### WORK TO BE COMPLETED
Take the data and return it in full. Change nothing.

Start of DATASET SECTION

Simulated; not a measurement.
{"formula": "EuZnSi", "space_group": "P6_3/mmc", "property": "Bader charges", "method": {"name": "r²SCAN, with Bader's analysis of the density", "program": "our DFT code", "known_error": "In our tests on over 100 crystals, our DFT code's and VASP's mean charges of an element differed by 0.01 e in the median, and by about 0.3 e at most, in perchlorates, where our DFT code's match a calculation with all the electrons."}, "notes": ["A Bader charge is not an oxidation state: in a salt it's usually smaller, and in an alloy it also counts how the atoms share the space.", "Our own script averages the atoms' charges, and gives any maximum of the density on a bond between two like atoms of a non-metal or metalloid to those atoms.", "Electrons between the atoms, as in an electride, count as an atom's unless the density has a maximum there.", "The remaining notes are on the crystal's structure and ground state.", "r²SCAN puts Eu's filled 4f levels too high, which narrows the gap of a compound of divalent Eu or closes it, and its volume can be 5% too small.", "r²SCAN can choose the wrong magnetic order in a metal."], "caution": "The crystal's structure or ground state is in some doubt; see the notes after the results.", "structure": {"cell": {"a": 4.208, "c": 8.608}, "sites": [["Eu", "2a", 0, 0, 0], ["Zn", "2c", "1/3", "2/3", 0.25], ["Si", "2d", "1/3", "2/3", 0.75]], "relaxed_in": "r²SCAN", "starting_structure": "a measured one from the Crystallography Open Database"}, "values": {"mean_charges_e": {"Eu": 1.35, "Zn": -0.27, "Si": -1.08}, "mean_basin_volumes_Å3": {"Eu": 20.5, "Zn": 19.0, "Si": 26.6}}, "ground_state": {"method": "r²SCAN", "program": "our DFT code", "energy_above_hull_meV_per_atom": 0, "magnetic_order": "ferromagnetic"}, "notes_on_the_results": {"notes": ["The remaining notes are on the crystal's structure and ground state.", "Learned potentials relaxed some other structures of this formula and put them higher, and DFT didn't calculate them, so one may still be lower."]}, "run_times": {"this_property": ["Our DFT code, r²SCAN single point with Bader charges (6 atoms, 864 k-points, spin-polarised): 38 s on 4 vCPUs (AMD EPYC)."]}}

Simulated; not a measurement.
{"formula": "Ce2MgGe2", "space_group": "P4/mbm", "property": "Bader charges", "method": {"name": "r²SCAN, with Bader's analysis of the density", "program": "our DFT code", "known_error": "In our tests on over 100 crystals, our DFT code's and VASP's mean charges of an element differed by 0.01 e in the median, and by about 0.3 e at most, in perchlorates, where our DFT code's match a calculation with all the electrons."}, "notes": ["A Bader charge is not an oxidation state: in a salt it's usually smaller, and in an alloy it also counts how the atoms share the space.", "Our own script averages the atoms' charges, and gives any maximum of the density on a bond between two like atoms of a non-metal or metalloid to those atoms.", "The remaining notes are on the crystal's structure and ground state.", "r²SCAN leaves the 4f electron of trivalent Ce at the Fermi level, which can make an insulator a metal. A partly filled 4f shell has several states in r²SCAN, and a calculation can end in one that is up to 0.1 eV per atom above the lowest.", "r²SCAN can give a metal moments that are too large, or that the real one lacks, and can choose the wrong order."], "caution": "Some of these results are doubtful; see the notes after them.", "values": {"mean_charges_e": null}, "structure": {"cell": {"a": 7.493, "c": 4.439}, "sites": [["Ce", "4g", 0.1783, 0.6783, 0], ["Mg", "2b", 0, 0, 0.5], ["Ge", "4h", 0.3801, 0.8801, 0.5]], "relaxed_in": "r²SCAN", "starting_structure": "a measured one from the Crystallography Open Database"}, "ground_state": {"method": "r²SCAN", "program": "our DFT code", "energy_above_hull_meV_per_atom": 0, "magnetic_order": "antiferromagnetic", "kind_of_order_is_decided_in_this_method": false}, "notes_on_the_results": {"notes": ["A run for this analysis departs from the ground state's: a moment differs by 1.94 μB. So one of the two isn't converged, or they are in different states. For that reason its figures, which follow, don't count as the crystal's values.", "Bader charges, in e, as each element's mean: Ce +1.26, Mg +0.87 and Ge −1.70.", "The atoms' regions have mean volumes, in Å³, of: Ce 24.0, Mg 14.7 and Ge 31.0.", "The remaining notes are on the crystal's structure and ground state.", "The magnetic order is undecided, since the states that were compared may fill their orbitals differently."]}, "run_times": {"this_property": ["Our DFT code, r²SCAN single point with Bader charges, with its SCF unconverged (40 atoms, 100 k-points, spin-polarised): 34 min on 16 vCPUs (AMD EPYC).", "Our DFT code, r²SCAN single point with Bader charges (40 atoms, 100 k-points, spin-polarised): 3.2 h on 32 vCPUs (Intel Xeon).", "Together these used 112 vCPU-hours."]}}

End of DATASET SECTION

### TASK SOLUTION
Simulated; not a measurement.
{"formula": "EuZnSi", "space_group": "P6_3/mmc", "property": "Bader charges", "method": {"name": "r²SCAN, with Bader's analysis of the density", "program": "our DFT code", "known_error": "In our tests on over 100 crystals, our DFT code's and VASP's mean charges of an element differed by 0.01 e in the median, and by about 0.3 e at most, in perchlorates, where our DFT code's match a calculation with all the electrons."}, "notes": ["A Bader charge is not an oxidation state: in a salt it's usually smaller, and in an alloy it also counts how the atoms share the space.", "Our own script averages the atoms' charges, and gives any maximum of the density on a bond between two like atoms of a non-metal or metalloid to those atoms.", "Electrons between the atoms, as in an electride, count as an atom's unless the density has a maximum there.", "The remaining notes are on the crystal's structure and ground state.", "r²SCAN puts Eu's filled 4f levels too high, which narrows the gap of a compound of divalent Eu or closes it, and its volume can be 5% too small.", "r²SCAN can choose the wrong magnetic order in a metal."], "caution": "The crystal's structure or ground state is in some doubt; see the notes after the results.", "structure": {"cell": {"a": 4.208, "c": 8.608}, "sites": [["Eu", "2a", 0, 0, 0], ["Zn", "2c", "1/3", "2/3", 0.25], ["Si", "2d", "1/3", "2/3", 0.75]], "relaxed_in": "r²SCAN", "starting_structure": "a measured one from the Crystallography Open Database"}, "values": {"mean_charges_e": {"Eu": 1.35, "Zn": -0.27, "Si": -1.08}, "mean_basin_volumes_Å3": {"Eu": 20.5, "Zn": 19.0, "Si": 26.6}}, "ground_state": {"method": "r²SCAN", "program": "our DFT code", "energy_above_hull_meV_per_atom": 0, "magnetic_order": "ferromagnetic"}, "notes_on_the_results": {"notes": ["The remaining notes are on the crystal's structure and ground state.", "Learned potentials relaxed some other structures of this formula and put them higher, and DFT didn't calculate them, so one may still be lower."]}, "run_times": {"this_property": ["Our DFT code, r²SCAN single point with Bader charges (6 atoms, 864 k-points, spin-polarised): 38 s on 4 vCPUs (AMD EPYC)."]}}

Simulated; not a measurement.
{"formula": "Ce2MgGe2", "space_group": "P4/mbm", "property": "Bader charges", "method": {"name": "r²SCAN, with Bader's analysis of the density", "program": "our DFT code", "known_error": "In our tests on over 100 crystals, our DFT code's and VASP's mean charges of an element differed by 0.01 e in the median, and by about 0.3 e at most, in perchlorates, where our DFT code's match a calculation with all the electrons."}, "notes": ["A Bader charge is not an oxidation state: in a salt it's usually smaller, and in an alloy it also counts how the atoms share the space.", "Our own script averages the atoms' charges, and gives any maximum of the density on a bond between two like atoms of a non-metal or metalloid to those atoms.", "The remaining notes are on the crystal's structure and ground state.", "r²SCAN leaves the 4f electron of trivalent Ce at the Fermi level, which can make an insulator a metal. A partly filled 4f shell has several states in r²SCAN, and a calculation can end in one that is up to 0.1 eV per atom above the lowest.", "r²SCAN can give a metal moments that are too large, or that the real one lacks, and can choose the wrong order."], "caution": "Some of these results are doubtful; see the notes after them.", "values": {"mean_charges_e": null}, "structure": {"cell": {"a": 7.493, "c": 4.439}, "sites": [["Ce", "4g", 0.1783, 0.6783, 0], ["Mg", "2b", 0, 0, 0.5], ["Ge", "4h", 0.3801, 0.8801, 0.5]], "relaxed_in": "r²SCAN", "starting_structure": "a measured one from the Crystallography Open Database"}, "ground_state": {"method": "r²SCAN", "program": "our DFT code", "energy_above_hull_meV_per_atom": 0, "magnetic_order": "antiferromagnetic", "kind_of_order_is_decided_in_this_method": false}, "notes_on_the_results": {"notes": ["A run for this analysis departs from the ground state's: a moment differs by 1.94 μB. So one of the two isn't converged, or they are in different states. For that reason its figures, which follow, don't count as the crystal's values.", "Bader charges, in e, as each element's mean: Ce +1.26, Mg +0.87 and Ge −1.70.", "The atoms' regions have mean volumes, in Å³, of: Ce 24.0, Mg 14.7 and Ge 31.0.", "The remaining notes are on the crystal's structure and ground state.", "The magnetic order is undecided, since the states that were compared may fill their orbitals differently."]}, "run_times": {"this_property": ["Our DFT code, r²SCAN single point with Bader charges, with its SCF unconverged (40 atoms, 100 k-points, spin-polarised): 34 min on 16 vCPUs (AMD EPYC).", "Our DFT code, r²SCAN single point with Bader charges (40 atoms, 100 k-points, spin-polarised): 3.2 h on 32 vCPUs (Intel Xeon).", "Together these used 112 vCPU-hours."]}}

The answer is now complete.